The Middlesex County Jail on Thorndike Street in Lowell, around 1908. Image courtesy of the Library of Congress, Detroit Publishing Company Collection.
The building in 2015:
It’s hard to find too many buildings with a more unusual combination of uses, but this building has seen it all over the past 159 years. Opened as a jail in 1856, it could house just over 100 inmates, most of whom were serving relatively short sentences for minor crimes. Architecturally, it is an early example of Romanesque Revival, a style that was popularized several decades later by Henry Hobson Richardson, and can be seen in many public buildings of the late 19th century. The building was in use as a jail until 1919, when dwindling numbers of inmates meant the county couldn’t justify keeping it open.

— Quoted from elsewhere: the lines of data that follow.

Computed values

1. orthorhombic CdCoTi2O6 [Pmc2_1]: PBE+U ΔEf -2.58 eV atom⁻¹
2. monoclinic Ga3AlS6 [Cm]: SevenNet-0 (machine-learned potential) ΔEf -0.70 eV atom⁻¹
3. rhombohedral In2PBi [R3m]: DFT (r2SCAN) ΔEf -0.13 eV atom⁻¹
4. hexagonal WO3 [P6/mmm]: DFT (PBEsol) (remark: doubtful: it includes the strain energy of another functional's geometry) ΔEf -2.19 eV atom⁻¹ [observed: WO3 (P21/c): formation enthalpy = -843.4 kJ/mol]
5. monoclinic Pt3Zn3Ge2 [Pm]: DFT (PBE) (remark: doubtful: it includes the strain energy of another functional's geometry) ΔEf -0.30 eV atom⁻¹
6. monoclinic SnSiS2Se2 [P2/m]: DFT (LDA) (remark: doubtful: it includes the strain energy of another functional's geometry) ΔEf -0.44 eV atom⁻¹
7. monoclinic InCr2VO8 [C2/m]: PBE+U ΔEf -1.82 eV atom⁻¹
8. cubic Bi2O3 [Fd-3m]: MACE-MPA-0+D3(BJ) (machine-learned potential) ΔEf -1.38 eV atom⁻¹ [observed: Bi2O3 (monoclinic, P21/c): formation enthalpy = -574 kJ/mol, or -1.19 eV/atom (298 K)]
9. tetragonal BaFe2PBi [I4mm]: DFT (PBEsol) ΔEf -0.42 eV atom⁻¹
10. monoclinic Ta3TiC4 [C2/m]: DFT (PBE) ΔEf -0.75 eV atom⁻¹
11. trigonal ZrHfS2Se2 [P-3m1]: DFT (PBEsol) (remark: doubtful: it includes the strain energy of another functional's geometry) ΔEf -1.47 eV atom⁻¹
12. hexagonal Zr3Co3Ge2Si [P-6]: MACE-MPA-0 (machine-learned potential) ΔEf -0.70 eV atom⁻¹
13. hexagonal MnHfSi [P6_3/mmc]: MACE-MPA-0 (machine-learned potential) ΔEf -0.48 eV atom⁻¹
14. monoclinic Ni2GeSi [P2_1]: DFT (LDA) (remark: doubtful: it includes the strain energy of another functional's geometry) ΔEf -0.32 eV atom⁻¹
15. Hf2Ti2NbN5 [Imm2]: DFT (PBEsol) ΔEf -1.74 eV atom⁻¹
16. tetragonal Ba3ZrTi2O9 [P4mm]: DFT (r2SCAN) ΔEf -3.50 eV atom⁻¹
17. RuCo2Ni3Si3 [Amm2]: RPBE (remark: doubtful: it includes the strain energy of another functional's geometry) ΔEf -0.37 eV atom⁻¹
18. rhombohedral SnCdSe2 [R-3m]: DFT (r2SCAN) ΔEf -0.52 eV atom⁻¹
19. monoclinic ZrWTe4 [Pc]: PET-MAD-S 1.6 (machine-learned potential) ΔEf -0.27 eV atom⁻¹
20. ZrNb3Mo2C3 [P3m1]: DFT (r2SCAN) ΔEf -0.48 eV atom⁻¹
21. orthorhombic SnGe3O8 [Immm]: DFT (PBEsol) ΔEf -1.75 eV atom⁻¹
22. orthorhombic In2GaSbAs2 [Imm2]: WC ΔEf -0.19 eV atom⁻¹
23. orthorhombic SnSi2O6 [C222]: DFT (r2SCAN) (remark: doubtful: it includes the strain energy of another functional's geometry) ΔEf -2.49 eV atom⁻¹
24. hexagonal NbWO4 [P-6m2]: DFT (PBEsol) (remark: doubtful: it includes the strain energy of another functional's geometry) ΔEf -2.16 eV atom⁻¹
DFT results

According to HSE06, Lu8 Na7 Pd1 S16 [C2/m, monoclinic] has a formation energy of -1.92 eV per atom.
At the r²SCAN level, Co1 Mg26 O27 [Fm-3m, cubic] (remark: the magnetic order is undecided) shows a magnetic moment of 0.06 μB per atom.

Concerned that they might once again need it, Middlesex County held off on selling it until 1926, when the Catholic Church purchased it and converted it into a prep school, Keith Academy. Since the interior layout of a jail is generally not effective for schools, the entire building was gutted in the conversion to Keith Academy, leaving the exterior mostly untouched but completely changing everything else. The school closed in 1970, and the building later underwent another conversion, to condominiums. Today, it houses 56 condominium units, and although the jail turned school turned housing complex has gone through a lot of changes in over a century and a half, from the outside it doesn’t look much different from when the first inmates arrived in 1856.